=== YOUR OBJECTIVE ===
Your answer should reproduce every line of the material in which the word "biaxial" occurs.

=== DATASET RECORDS ===
★ ★ ★ ★ ★ ★ ★
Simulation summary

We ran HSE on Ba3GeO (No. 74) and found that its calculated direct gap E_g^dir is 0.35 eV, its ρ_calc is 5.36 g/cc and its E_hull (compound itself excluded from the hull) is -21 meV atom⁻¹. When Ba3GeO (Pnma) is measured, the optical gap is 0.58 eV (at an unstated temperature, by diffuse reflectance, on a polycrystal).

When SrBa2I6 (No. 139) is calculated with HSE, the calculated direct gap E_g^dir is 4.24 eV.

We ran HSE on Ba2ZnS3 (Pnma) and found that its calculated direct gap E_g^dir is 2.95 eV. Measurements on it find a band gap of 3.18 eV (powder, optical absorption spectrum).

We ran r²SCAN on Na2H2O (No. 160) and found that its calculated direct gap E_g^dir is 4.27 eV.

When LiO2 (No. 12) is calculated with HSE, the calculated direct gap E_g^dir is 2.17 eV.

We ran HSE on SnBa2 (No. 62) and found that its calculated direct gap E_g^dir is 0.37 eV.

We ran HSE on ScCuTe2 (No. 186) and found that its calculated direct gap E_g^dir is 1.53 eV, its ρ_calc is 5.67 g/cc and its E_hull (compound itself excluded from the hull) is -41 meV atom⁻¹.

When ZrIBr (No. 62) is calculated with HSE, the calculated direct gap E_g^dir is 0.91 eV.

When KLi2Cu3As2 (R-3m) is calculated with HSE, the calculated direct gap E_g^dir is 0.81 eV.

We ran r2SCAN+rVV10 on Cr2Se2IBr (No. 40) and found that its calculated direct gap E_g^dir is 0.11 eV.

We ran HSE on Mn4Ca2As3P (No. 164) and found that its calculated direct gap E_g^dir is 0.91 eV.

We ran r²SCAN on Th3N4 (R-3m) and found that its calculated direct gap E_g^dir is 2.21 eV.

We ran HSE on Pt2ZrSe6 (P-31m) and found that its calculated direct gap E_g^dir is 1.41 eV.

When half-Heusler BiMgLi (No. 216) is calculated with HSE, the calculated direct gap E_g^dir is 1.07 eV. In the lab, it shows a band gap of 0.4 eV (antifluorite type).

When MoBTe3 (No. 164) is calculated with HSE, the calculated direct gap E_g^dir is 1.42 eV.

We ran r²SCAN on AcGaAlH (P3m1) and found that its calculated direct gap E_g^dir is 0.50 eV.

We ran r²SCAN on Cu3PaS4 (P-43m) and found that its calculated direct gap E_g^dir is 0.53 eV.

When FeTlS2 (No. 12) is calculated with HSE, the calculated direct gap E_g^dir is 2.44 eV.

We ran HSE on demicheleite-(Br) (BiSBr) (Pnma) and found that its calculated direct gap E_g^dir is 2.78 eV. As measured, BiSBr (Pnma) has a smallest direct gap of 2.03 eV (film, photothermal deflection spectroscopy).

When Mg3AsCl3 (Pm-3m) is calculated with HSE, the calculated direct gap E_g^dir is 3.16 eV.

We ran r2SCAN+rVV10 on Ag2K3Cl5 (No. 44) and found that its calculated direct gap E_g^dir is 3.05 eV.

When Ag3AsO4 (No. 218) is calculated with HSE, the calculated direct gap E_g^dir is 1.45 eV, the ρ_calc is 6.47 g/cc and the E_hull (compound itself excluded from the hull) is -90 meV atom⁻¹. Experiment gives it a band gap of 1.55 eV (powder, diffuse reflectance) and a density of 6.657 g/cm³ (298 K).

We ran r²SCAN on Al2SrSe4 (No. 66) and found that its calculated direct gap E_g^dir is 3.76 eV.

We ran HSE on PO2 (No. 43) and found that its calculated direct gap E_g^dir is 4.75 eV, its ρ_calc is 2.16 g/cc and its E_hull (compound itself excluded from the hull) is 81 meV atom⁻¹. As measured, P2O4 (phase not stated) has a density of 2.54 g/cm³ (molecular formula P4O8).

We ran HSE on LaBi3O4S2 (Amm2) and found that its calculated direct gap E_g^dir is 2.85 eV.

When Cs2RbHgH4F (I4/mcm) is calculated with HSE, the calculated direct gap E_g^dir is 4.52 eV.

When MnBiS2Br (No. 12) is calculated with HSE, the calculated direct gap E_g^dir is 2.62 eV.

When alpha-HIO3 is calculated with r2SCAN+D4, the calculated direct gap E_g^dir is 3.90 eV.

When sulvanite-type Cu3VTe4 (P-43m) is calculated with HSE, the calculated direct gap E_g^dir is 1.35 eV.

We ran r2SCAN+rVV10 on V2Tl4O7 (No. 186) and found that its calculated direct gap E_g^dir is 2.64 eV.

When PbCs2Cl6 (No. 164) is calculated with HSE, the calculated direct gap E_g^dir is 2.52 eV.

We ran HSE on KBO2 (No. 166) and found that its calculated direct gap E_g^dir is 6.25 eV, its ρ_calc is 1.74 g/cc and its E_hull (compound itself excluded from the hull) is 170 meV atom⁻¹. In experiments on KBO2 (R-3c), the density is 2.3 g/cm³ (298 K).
★ ★ ★ ★ ★ ★ ★
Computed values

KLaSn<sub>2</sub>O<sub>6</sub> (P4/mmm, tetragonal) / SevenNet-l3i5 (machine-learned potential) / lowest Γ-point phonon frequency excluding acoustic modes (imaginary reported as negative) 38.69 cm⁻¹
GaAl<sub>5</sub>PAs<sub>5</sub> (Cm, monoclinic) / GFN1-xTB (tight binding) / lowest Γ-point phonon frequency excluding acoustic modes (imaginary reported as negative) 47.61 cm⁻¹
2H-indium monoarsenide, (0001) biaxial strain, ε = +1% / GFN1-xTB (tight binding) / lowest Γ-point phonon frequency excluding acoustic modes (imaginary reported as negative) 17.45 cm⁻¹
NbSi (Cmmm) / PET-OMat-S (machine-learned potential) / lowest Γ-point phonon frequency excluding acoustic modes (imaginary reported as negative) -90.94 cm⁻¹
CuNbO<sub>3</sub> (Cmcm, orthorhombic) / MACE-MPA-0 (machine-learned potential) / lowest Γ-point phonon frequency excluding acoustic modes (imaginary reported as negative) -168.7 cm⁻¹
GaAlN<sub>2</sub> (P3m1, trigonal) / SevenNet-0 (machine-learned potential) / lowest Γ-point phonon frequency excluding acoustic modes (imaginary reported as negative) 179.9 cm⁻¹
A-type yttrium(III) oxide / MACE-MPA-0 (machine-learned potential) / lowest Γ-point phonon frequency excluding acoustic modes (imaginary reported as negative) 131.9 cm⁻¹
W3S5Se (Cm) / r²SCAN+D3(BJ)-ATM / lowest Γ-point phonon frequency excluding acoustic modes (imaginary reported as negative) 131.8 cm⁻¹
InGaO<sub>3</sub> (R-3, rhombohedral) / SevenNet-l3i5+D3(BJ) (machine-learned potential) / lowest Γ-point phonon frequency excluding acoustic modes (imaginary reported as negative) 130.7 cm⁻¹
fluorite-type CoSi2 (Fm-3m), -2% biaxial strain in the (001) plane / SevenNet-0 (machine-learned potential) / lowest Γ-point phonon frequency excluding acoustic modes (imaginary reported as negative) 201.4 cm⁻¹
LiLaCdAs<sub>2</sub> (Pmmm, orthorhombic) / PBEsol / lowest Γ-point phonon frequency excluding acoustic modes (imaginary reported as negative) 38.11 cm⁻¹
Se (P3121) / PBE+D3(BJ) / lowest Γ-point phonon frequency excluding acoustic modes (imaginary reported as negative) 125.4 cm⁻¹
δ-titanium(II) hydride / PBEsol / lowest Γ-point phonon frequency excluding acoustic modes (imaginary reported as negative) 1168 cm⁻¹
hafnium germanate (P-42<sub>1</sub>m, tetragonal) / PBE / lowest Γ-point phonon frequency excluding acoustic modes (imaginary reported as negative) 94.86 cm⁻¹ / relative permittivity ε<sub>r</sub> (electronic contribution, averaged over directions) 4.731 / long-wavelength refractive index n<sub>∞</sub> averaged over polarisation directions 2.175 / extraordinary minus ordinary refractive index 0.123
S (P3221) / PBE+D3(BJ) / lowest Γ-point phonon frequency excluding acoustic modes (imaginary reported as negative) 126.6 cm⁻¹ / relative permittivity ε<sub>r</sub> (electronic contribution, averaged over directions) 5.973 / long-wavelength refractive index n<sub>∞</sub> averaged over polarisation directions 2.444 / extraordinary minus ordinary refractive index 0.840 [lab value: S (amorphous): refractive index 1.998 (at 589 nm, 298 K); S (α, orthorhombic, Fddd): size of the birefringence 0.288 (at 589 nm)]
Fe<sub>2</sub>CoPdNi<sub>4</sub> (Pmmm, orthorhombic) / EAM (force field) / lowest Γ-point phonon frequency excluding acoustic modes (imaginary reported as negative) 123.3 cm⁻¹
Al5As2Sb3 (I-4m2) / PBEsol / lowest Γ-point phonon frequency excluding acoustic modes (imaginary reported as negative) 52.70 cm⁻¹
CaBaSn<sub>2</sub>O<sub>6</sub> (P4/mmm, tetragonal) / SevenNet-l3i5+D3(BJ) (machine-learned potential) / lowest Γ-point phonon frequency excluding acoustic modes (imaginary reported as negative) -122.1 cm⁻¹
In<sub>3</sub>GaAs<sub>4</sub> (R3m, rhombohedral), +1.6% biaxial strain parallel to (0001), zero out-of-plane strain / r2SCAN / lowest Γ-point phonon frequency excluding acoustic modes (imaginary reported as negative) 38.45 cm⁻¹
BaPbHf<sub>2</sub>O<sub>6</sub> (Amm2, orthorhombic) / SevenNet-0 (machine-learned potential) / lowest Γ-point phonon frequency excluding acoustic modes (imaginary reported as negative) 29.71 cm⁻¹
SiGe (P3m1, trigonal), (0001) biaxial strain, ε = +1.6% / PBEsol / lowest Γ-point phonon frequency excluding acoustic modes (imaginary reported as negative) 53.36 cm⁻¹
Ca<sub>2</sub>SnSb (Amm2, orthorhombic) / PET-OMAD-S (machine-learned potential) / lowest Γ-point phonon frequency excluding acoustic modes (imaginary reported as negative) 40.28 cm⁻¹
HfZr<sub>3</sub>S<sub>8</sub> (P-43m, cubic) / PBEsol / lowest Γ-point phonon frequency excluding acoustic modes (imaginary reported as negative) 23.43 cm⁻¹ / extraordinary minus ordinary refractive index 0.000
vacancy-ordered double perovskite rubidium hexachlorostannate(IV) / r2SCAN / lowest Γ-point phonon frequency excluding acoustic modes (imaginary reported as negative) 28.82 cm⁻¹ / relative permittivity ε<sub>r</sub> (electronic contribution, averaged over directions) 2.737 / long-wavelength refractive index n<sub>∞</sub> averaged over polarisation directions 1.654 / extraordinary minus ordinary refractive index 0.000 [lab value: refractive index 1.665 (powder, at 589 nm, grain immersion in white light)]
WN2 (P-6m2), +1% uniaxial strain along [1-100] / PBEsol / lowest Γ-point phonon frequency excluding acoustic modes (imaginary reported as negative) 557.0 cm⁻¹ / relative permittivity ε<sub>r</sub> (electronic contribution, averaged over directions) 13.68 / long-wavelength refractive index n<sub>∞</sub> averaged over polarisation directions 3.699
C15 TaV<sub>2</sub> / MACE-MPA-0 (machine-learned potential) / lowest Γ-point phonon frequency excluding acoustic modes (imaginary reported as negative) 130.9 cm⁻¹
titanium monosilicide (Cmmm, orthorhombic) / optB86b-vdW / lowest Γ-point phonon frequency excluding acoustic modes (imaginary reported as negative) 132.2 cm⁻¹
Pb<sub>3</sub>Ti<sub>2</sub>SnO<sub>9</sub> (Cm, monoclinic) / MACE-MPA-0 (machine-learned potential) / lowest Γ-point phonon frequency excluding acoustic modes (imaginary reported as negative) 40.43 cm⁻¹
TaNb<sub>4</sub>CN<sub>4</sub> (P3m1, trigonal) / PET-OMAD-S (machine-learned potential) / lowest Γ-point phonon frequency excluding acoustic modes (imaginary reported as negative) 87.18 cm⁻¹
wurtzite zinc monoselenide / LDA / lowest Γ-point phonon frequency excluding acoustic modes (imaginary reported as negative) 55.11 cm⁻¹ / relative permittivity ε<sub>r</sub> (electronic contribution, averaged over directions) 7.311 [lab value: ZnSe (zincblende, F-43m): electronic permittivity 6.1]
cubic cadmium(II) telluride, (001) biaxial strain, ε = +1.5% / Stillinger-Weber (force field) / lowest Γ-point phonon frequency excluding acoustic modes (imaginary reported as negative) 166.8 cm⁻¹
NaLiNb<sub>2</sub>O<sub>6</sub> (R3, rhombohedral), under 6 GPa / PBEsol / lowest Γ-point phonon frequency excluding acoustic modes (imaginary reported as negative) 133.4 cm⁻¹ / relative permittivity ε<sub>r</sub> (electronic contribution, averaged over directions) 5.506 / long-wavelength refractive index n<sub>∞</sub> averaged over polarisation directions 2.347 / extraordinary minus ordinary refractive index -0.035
★ ★ ★ ★ ★ ★ ★
=== WRITTEN ANSWER ===
2H-indium monoarsenide, (0001) biaxial strain, ε = +1% / GFN1-xTB (tight binding) / lowest Γ-point phonon frequency excluding acoustic modes (imaginary reported as negative) 17.45 cm⁻¹
fluorite-type CoSi2 (Fm-3m), -2% biaxial strain in the (001) plane / SevenNet-0 (machine-learned potential) / lowest Γ-point phonon frequency excluding acoustic modes (imaginary reported as negative) 201.4 cm⁻¹
In<sub>3</sub>GaAs<sub>4</sub> (R3m, rhombohedral), +1.6% biaxial strain parallel to (0001), zero out-of-plane strain / r2SCAN / lowest Γ-point phonon frequency excluding acoustic modes (imaginary reported as negative) 38.45 cm⁻¹
SiGe (P3m1, trigonal), (0001) biaxial strain, ε = +1.6% / PBEsol / lowest Γ-point phonon frequency excluding acoustic modes (imaginary reported as negative) 53.36 cm⁻¹
cubic cadmium(II) telluride, (001) biaxial strain, ε = +1.5% / Stillinger-Weber (force field) / lowest Γ-point phonon frequency excluding acoustic modes (imaginary reported as negative) 166.8 cm⁻¹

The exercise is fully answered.